Again. I have to say that patience is the virtue that I have the hardest time keeping a big enough supply of around here. For some reason, it's like...well, what's the ingredient that I'm most likely to be out of when I go to make a recipe? Something perishable, like cilantro. Come to think of it, that's a great analogy, because once you put cilantro in a bag in the fridge, it's good for about 2 days. Then it starts to stink and exude brown stuff. Yuck.

And it's an even better analogy because, good heavens, that stuff makes so many things so much better! Like patience. Hmm. I have to say, I love cilantro. It's difficult for me to understand those who don't like it -- and if someone doesn't like cilantro, often they really don't like it.

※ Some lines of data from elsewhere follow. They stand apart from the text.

First-principles data

Task: estimate the PET-OMat-S (machine-learned potential) result for Hf5NbFe4 (P4/mmm).
Answer: formation energy -0.24 eV per atom

Task: estimate the OFR2 result for ordered Zr0.25Ti0.75Se2 (P-3m1, no. 164) (remark: doubtful: it includes the strain energy of another functional's geometry).
Answer: formation energy -1.28 eV per atom

Task: estimate the DFT-PBEsol result for ordered PbSnSe0.5Te0.75S0.75 (C2/m, no. 12).
Answer: formation energy -0.41 eV per atom

Q: What does PET-OMat-S (machine-learned potential) give for Zn3Cd3S4Se2 (P1)?
A: The formation energy is -0.68 eV per atom.

Task: estimate the DFT-r2SCAN result for ordered Zr0.6Ti0.4N (Immm, no. 71).
Answer: formation energy -1.89 eV per atom

Q: What does PET-OMat-S (machine-learned potential) give for PtNi3S4 (Fmmm, no. 69)?
A: The formation energy is -0.36 eV per atom.

Q: What does HSE06+D3(BJ) give for In2Bi2Sb2Te9 (Cm, no. 8) (remark: doubtful: it includes the strain energy of another functional's geometry)?
A: The formation energy is -0.22 eV per atom.

Task: estimate the DFT-PBEsol result for Bi2SnAu2 (P21/m, no. 11).
Answer: formation energy -0.04 eV per atom

Task: estimate the MACE-MPA-0 (machine-learned potential) result for Ti3Ni (P63/mmc).
Answer: formation energy -0.08 eV per atom

Q: What does DFT-r2SCAN give for AlZn2Cu5 (I4/mmm, no. 139)?
A: The formation energy is -0.15 eV per atom.

Task: estimate the DFT-r2SCAN result for Ba3Mg6Pt3Ag2Au (Fmm2).
Answer: formation energy -0.59 eV per atom

Task: estimate the rVV10 result for a sheet of CoC4N2H8O4 (C2/m) (1 layer).
Answer: formation energy -0.52 eV per atom

Task: estimate the PET-OMat-S (machine-learned potential) result for FeBe4Si (F-43m, no. 216).
Answer: formation energy -0.25 eV per atom

Q: What does DFT-HSE06 give for Ir3Y (C2/m, no. 12) (remark: doubtful: it includes the strain energy of another functional's geometry)?
A: The formation energy is -0.65 eV per atom.

Task: estimate the DFT-HSE06 result for CrMoWC3 (P3m1, no. 156) (remark: doubtful: it includes the strain energy of another functional's geometry).
Answer: formation energy 0.09 eV per atom

Q: What does DFT-PBEsol give for Fe2SrOS2 (Pmmn, no. 59) (remark: not the ground state)?
A: The formation energy is -1.18 eV per atom.

Q: What does r²SCAN+SOC give for BaCa2Sn (Cmcm) (remark: doubtful: it includes the strain energy of another functional's geometry)?
A: The formation energy is -0.55 eV per atom.

Task: estimate the WC result for InPd3Hf2 (P-3m1, no. 164) (remark: doubtful: it includes the strain energy of another functional's geometry).
Answer: formation energy -0.69 eV per atom

Q: What does SevenNet-l3i5 (machine-learned potential) give for ordered YSc3Sb0.5As3.5 (Imm2, no. 44)?
A: The formation energy is -1.33 eV per atom.

Task: estimate the DFT (LDA) result for ordered Ga0.5Al0.5Cl2 (P21/c, no. 14) (remark: doubtful: it includes the strain energy of another functional's geometry).
Answer: formation energy -1.43 eV per atom

Q: What does SevenNet-l3i5 (machine-learned potential) give for In4Rh3La (Im-3m, no. 229)?
A: The formation energy is -0.12 eV per atom.

Q: What does DFT-r2SCAN give for La4Ir4ZnPd3 (P2/m)?
A: The formation energy is -0.74 eV per atom.

Task: estimate the DFT-r2SCAN result for CdZn2Be2SSe4 (Imm2, no. 44).
Answer: formation energy -0.85 eV per atom

Task: estimate the DFT-r2SCAN result for Os4Mo4V3Ta5 (P-43m, no. 215).
Answer: formation energy -0.38 eV per atom

Task: estimate the PET-OMat-S (machine-learned potential) result for MgAg2Cu (I-4m2).
Answer: formation energy -0.10 eV per atom

Task: estimate the DFT-PBEsol result for In2CrSe2S2 (Imma, no. 74).
Answer: formation energy -0.52 eV per atom

Q: What does DFT-r2SCAN give for ordered Zr1.5Ti0.5V3Ir (R3m, no. 160)?
A: The formation energy is -0.46 eV per atom.

Q: What does DFT-PBEsol give for ordered Mg0.4Zn0.6S0.2Se0.8 (Cm, no. 8)?
A: The formation energy is -0.91 eV per atom.

Task: estimate the PET-OMAD-S+D3(BJ) (machine-learned potential) result for GaIn2Al3Se6 (Cm, no. 8).
Answer: formation energy -0.54 eV per atom

Q: What does rVV10 give for CoFCl (P21/m)?
A: The formation energy is -1.28 eV per atom.

Task: estimate the rVV10 result for a two-dimensional structure of cobalt(II) selenide (R-3m, no. 166) (number of layers: 1).
Answer: formation energy -0.06 eV per atom

Task: estimate the OFR2 result for NiTa6Ge2 (P-62m, no. 189) (remark: doubtful: it includes the strain energy of another functional's geometry).
Answer: formation energy -0.29 eV per atom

But I digress. Cilantro is also pretty easy to grow oneself. I have grown quite a bit this season, and it's so rewarding. I just went out back and clipped a bit here for guacamole, a bit here for salsa, a bit here for salad. MMM. This way, too, I didn't have brown-goo syndrome in my refrigerator, which is terribly sad. Why DO they sell so much at one go? Does anyone really use that much cilantro before it goes bad?

This is another thing about patience: it's much better to grow your own than to try to count on an emergency prayer here or there in order to get it...you may just find brown goo instead. I often seem to. So I should learn a lesson from my cilantro: work on growing (with God' help, of course) a good supply of my very own patience, to be used when necessary. It definitely makes most things better.

Some of my cilantro has now gone to seed, and I'm looking forward to collecting those seeds to keep growing my own cilantro. Another good lesson: let your patience grow so much that it creates flowers and then seeds. This way, you have a stash of mature patience, you can use the seeds to grow more, and you can -- with proper tending -- use your store of patience to create (with God's help, of course) more of the patience that you need.

I have two cilantro plants that I haven't planted in the garden yet. They're not terribly robust and need LOTS of watering, since it's the heat of the summer and they're in tiny little pots on the deck. Again, another good lesson about patience -- or really any virtue: connect this virtue with the rest of your spiritual life so that it gets lots of nutrients from your regular (hopefully) sacramental life. Don't consider an outsider, adopt it into yourself and try to make it a part of you.

There, I'm convinced. Cilantro is one of the best herbs -- tasty and instructive!

So the next time I'm tempted to yell at my daughter for behaving like a baby (okay, she's only 3!) and making me late...for Mass (yes, always good to preface an attempt to get to daily Mass with lots of yelling; you'll feel especially foolish when you get to the church and discover that there isn't Mass today. Just saying.)...I'll remember the lessons of cilantro.